### Tasks for this exercise
a - List every person named in the text on Surrealism, including those who appear only in headings or captions, and give each person once.
b - Determine whether each of these statements agrees with the text on Surrealism, answering yes or no and quoting the deciding words: (i) Surrealism regarded words as passive objects; (ii) Breton drafted the "Surrealist Manifesto" in 1924; (iii) the group led by Breton was the only Surrealist group.

### Excerpted text
La_Revolution_Surrealiste_cover
La Revolution Surrealiste Cover

The Movement in Language and the Arts

Like Dada, Surrealism strove to revolutionize language and renew its primary function, no longer regarding words as passive objects but as autonomous entities. It rejected rational ways of thinking about the world, aiming to revolutionise and poetise the human experience by asserting the value of the unconscious mind. The movement included proponents from literary, philosophical, and artistic circles, looking for the magic and strange beauty in the uncanny and unconventional.

Andre Breton
Andre Breton

First Manifesto

Breton drafted the “Surrealist Manifesto” in 1924, defining the movement as:

“Psychic automatism in its pure state, by which one proposes to express—verbally, by means of the written word, or in any other manner—the actual functioning of thought. Dictated by thought, in the absence of any control exercised by reason, exempt from any aesthetic or moral concern.”

The manifesto further highlighted the importance of the dream as a reservoir of inspiration and the apprehension of Surrealism as the juxtaposition of two distant realities united to create a new one. Accordingly, many surrealist artists used automatic writing, drawing, or painting to unlock their ideas and images from the unconscious, while others sought to depict dreamlike scenes.

Rene Magritte, Son of Man
Rene Magritte, Son of Man

Psychoanalysis and Karl Marx

Throughout the 1930s, Surrealism became a diverse international movement. The rejection of conventional and moral values deeply affected writers, artists, photographers, and filmmakers around the world. Besides the group led by André Breton, another Surrealist faction grouped around George Bataille.

Disdaining literary realism and rationalism, many famous Surrealist artists believed that the rational mind suppressed the power of the imagination. Besides psychoanalysis, a further impactful influence was exerted by the theories of Karl Marx. The Surrealists hoped that the psyche would have the power to expose the contradictions in everyday life and to incite revolution. Breton conceived of Surrealism as a revolution of the mind, which would fundamentally metamorphose experiences in everyday life. Surrealism was not as much interested in the irrational for its own sake, but much more in merging the contradictory states of dream and reality into a more compelling form of life, which Breton understood as a kind of surrealist consciousness.

Salvador Dalí, Lobster Telefone
Salvador Dalí, Lobster Telefone

Psychoanalysis and Freud’s theories of the mind provided Surrealist artists with a way to move beyond a superficial apprehension of the world. However, while Freud was interested in how daily life left impressions in dreams, the Surrealists experimented with the ways in which our dream world could be expressed in everyday experiences, in art and writing.

### Provided data

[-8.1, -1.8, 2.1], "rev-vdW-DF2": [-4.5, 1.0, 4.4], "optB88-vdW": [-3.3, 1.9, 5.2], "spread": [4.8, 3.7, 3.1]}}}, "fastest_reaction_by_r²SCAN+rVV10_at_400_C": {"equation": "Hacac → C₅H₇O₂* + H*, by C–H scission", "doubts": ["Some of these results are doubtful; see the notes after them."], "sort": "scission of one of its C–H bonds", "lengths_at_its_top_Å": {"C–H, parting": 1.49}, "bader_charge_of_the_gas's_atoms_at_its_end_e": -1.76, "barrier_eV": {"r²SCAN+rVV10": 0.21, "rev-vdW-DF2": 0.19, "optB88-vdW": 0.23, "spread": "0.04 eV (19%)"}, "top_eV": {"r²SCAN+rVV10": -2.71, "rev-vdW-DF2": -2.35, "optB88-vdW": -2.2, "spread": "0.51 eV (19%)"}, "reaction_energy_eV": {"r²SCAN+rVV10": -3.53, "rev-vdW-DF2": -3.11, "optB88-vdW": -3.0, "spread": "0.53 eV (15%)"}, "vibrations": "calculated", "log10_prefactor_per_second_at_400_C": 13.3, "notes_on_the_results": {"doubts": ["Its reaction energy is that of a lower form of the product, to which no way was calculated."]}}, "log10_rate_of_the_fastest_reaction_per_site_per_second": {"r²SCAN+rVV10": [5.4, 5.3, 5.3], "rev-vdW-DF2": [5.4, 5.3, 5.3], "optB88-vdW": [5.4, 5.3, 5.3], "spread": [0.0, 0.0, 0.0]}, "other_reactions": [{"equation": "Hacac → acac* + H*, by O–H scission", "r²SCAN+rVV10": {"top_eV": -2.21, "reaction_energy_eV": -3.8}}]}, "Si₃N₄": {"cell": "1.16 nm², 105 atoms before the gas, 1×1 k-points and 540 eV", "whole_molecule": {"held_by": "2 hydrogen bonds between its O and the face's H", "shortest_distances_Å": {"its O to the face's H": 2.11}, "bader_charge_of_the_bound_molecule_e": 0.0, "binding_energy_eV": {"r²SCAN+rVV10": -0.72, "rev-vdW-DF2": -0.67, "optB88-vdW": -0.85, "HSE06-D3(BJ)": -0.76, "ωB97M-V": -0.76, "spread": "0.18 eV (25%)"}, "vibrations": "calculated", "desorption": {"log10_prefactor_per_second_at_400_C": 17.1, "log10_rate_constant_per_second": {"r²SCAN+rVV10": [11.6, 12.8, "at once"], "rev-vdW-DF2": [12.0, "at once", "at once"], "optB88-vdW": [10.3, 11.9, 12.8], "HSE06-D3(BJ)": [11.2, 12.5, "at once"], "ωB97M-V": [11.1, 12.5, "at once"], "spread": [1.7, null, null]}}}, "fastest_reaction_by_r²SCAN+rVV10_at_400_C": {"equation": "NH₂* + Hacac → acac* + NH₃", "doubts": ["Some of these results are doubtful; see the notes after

### Outputs for the tasks
a -
- Andre Breton (also spelled André Breton)
- Rene Magritte
- Karl Marx
- George Bataille
- Salvador Dalí
- Freud

b -
(i) No: "no longer regarding words as passive objects but as autonomous entities"
(ii) Yes: "Breton drafted the “Surrealist Manifesto” in 1924"
(iii) No: "Besides the group led by André Breton, another Surrealist faction grouped around George Bataille."